Source extract:

════

The Cost of Cutting Corners

Have you had groceries delivered to your home lately? If you have, have you also come to the conclusion that home delivery – especially to the house-bound – has become a dumping ground for expired, near-expired and damaged goods?

When free grocery delivery suddenly swept the supermarket industry not long ago, I immediately imagined a CEO rolling his eyes when first advised that they now had to offer this. Nightmare…in an industry already operating on razor-thin margins.

What happened next is pure conjecture, but the evidence is widespread and compelling. Either in the highest company suites or down at store level, an upside to delivery became obvious: pass on past-prime product to delivery customers on the bet that recipients will accept what’s delivered with minimal protest. Grocery-worker substitutions – when specific requests weren’t in stock – provided a further way to keep the final tab up.

And this passing on of defective goods has not been confined to food.

Internet search this phenomenon and you’ll notice that Amazon is having the same problem with a large percentage of its third-party vendors. How would you ever police such practices among your thousands of sellers if you’re Jeff Bezos?

By hiring an army of checkers using a combination of artificial intelligence and manual processes to monitor over 20 million pieces of customer feedback received weekly, using the threat of vendor de-listing to ensure compliance. Grocery companies, vulnerable to being sued, have, until the proliferation of home delivery, been fairly good about keeping product fresh.

The legal ramifications? Apart from dairy products and baby food, there are stunningly few regulations regarding the sale of past-dated produce, and none regarding damaged non-food items beyond the usual return policies. In fact, these “Use by” kill dates, which we all have assumed were science-based are actually wholly subjective, company-invented shelf-life guesses calculated to both reassure us and guarantee product turnover.

A recent survey revealed a 78% rate of dissatisfaction with the grocery product being delivered. That’s a business model that isn’t working. What struck me in researching this was the litany of wide-eyed, naïve testimonials wondering why this was happening. Only a few pointed out that it was occurring at far too high a rate to be accidental.

How is this a cautionary tale for you? Every business harbors an array of ways to cost-cut at the expense of customer experience. When your performance – no matter what you do – falls short of expectation, it damages your customer’s faith in your brand and the work you put into building that reputation. No amount of happy-faced advertising on your part is going to reverse the simmering resentment you may be leaving in your community.

════

What this exercise asks:
- 1) According to the article on grocery delivery, what rate of dissatisfaction with the delivered grocery product did a recent survey reveal?
- 2) The opening paragraph of the article on grocery delivery says home delivery may have become "a dumping ground" for certain goods. List the three conditions of goods it names there.

Dataset content:

════

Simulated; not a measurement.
{"formula": "Lu4Al2O9", "space_group": "P2_1/c", "property": "relaxed structure and formation energy", "method": {"name": "r²SCAN", "program": "dft", "known_error": "On oxides and halides in our tests, it missed measured formation enthalpies by 0.07 eV per atom and volumes by 1% on average. Its competing phases and elements may have used any of our builds. Put on one zero, their energies agreed within 0.13 meV per atom in nine of ten, but about one magnetic run in fifty ended in another state."}, "notes": ["A learned potential took the relaxation's first steps, and DFT finished it. No distortion of lower symmetry was looked for, except any that an order of spins or orbitals brings, so the crystal may be unstable against one.", "The hull is built from a list of measured and predicted phases of these elements, in the same method. Most of those were relaxed by a learned potential and then loosely by DFT, which in a few left the potential's cell as it was.", "A label such as Lu1 counts that element's sites, in the structure's order.", "The formation energy is relative to hcp Lu (ferromagnetic in r²SCAN, unlike the real metal; the moments lower that metal by about 25 meV per Lu atom), fcc Al and O₂ molecules.", "Our list of phases has no other structure of this formula, so none was compared.", "The relaxed crystal is itself among the listed phases, one from the Materials Project.", "The gap in r²SCAN is typically 20 to 30% too narrow, by our tests."], "values": {"formation_energy_eV_per_atom": -3.657, "energy_above_hull_meV_per_atom": 41, "cohesive_energy_eV_per_atom": 7.0, "band_gap_eV": 4.59, "gap_is_direct": true, "least_direct_gap_eV": 4.59, "density_g_per_cm3": 7.7, "volume_Å3_per_atom": 12.9, "magnetic_order": "none", "dimensions_of_bonding": 3, "is_polar": false, "nearest_neighbours_Å": {"Al–O": 1.72, "Lu–O": 2.16}, "neighbours": {"Lu1 and Lu2": "6 O at 2.16 to 2.32 Å [LuO₆ octahedron, angles 75 to 114°; more O from 3.05 Å]", "Lu3 and Lu4": "7 O at 2.21 to 2.56 Å [more O from 3.31 Å]", "Al1 and Al2": "4 O at 1.72 to 1.76 Å [AlO₄, with angles of 94 to 124°]", "O1, O3, O5 and O7": "1 Al at 1.74 to 1.76 Å and 3 Lu at 2.16 to 2.56 Å", "O2": "4 Lu at 2.25 to 2.30 Å", "O4 and O6": "1 Al at 1.72 to 1.74 Å and 2 Lu at 2.19 to 2.26 Å", "O8": "2 Al at 1.75 and 1.76 Å (134° apart) and 2 Lu at 2.28 and 2.32 Å", "O9": "4 Lu (1 at 2.21, 1 at 2.22 and 2 at 2.25 Å)"}, "shortest_distances_of_other_pairs_Å": {"Lu–Al": 3.2, "Al–Al": 3.23, "Lu–Lu": 3.45}, "lowest_mixture_of_other_formulas": [{"formula": "Lu3Al5O12", "space_group": "Ia-3d", "share_of_atoms": 0.533, "formation_energy_eV_per_atom": -3.556, "structure_is_from": "the Materials Project"}, {"formula": "Lu2O3", "space_group": "Ia-3", "share_of_atoms": 0.467, "formation_energy_eV_per_atom": -3.86, "structure_is_from": "the Materials Project"}], "energy_above_that_mixture_meV_per_atom": 41}, "structure": {"cell": {"a": 7.185, "b": 10.267, "c": 11.034, "beta": 107.99}, "sites": [["Lu", "4e", 0.0216, 0.1012, 0.3037], ["Lu", "4e", 0.1598, 0.6208, 0.5816], ["Lu", "4e", 0.343, 0.1283, 0.9418], ["Lu", "4e", 0.4783, 0.6151, 0.2163], ["Al", "4e", 0.2147, 0.1728, 0.6272], ["Al", "4e", 0.3447, 0.67, 0.8895], ["O", "4e", 0.0706, 0.2333, 0.4812], ["O", "4e", 0.0781, 0.5079, 0.3924], ["O", "4e", 0.2043, 0.748, 0.2531], ["O", "4e", 0.2109, 0.0068, 0.6499], ["O", "4e", 0.2307, 0.2466, 0.2707], ["O", "4e", 0.3096, 0.5059, 0.849], ["O", "4e", 0.364, 0.7327, 0.0404], ["O", "4e", 0.4338, 0.2382, 0.6159], ["O", "4e", 0.437, 0.5071, 0.6102]], "relaxed_in": "r²SCAN", "before_relaxation": {"source": "a calculated one from the Materials Project", "space_group": "P2_1/c", "cell": {"a": 7.219, "b": 10.336, "c": 11.059, "beta": 108.11}, "sites": [["Lu", "4e", 0.0215, 0.0988, 0.3037], ["Lu", "4e", 0.1617, 0.6212, 0.5843], ["Lu", "4e", 0.3401, 0.126, 0.9385], ["Lu", "4e", 0.4768, 0.6122, 0.2175], ["Al", "4e", 0.2135, 0.1777, 0.6269], ["Al", "4e", 0.3442, 0.6744, 0.8889], ["O", "4e", 0.068, 0.2338, 0.4784], ["O", "4e", 0.0777, 0.5071, 0.393], ["O", "4e", 0.208, 0.7402, 0.2522], ["O", "4e", 0.2116, 0.0119, 0.6543], ["O", "4e", 0.2326, 0.2412, 0.2716], ["O", "4e", 0.3043, 0.5121, 0.8406], ["O", "4e", 0.3611, 0.7301, 0.0424], ["O", "4e", 0.4319, 0.2434, 0.6131], ["O", "4e", 0.4362, 0.5081, 0.6081]]}}, "notes_on_the_results": {"notes": ["Through its 6 to 7 O, each Lu shares edges with 4 to 7 Lu and 0 to 2 Al, and corners with 2 to 3 Lu and 1 to 5 Al. Through its 4 O, each Al shares edges with 2 Lu, and corners with 6 Lu and 1 Al (Al–O–Al 134°).", "No moments survive from a start with parallel spins.", "The band gap is direct, at Γ."]}, "run_times": {"relaxation_and_ground_state": ["The learned potential PET-MAD, first guess at the structure, which DFT may not use (60 atoms): 26 s on 4 vCPUs (AMD EPYC).", "r²SCAN single point, 2 runs (60 atoms): 55 s (16 k-points, spin-polarised) and 2.2 min (48 k-points) on 4 vCPUs (Intel Xeon 6975P-C).", "r²SCAN relaxation (60 atoms, 16 k-points, 5 steps): 92 s on 4 vCPUs (Intel Xeon 6975P-C).", "r²SCAN single point with band energies (60 atoms, 16 k-points, bands at 62 k-points): 45 s on 16 vCPUs (Intel Xeon 6975P-C).", "r²SCAN single point with band energies, 2 runs (60 atoms, 16 k-points): 62 s (bands at 20 k-points) and 72 s (bands at 15 k-points) on 4 vCPUs (Intel Xeon 6975P-C).", "Together these used 41 vCPU-minutes."]}}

════

Solved tasks:
- 1) 78%

- 2) Expired, near-expired and damaged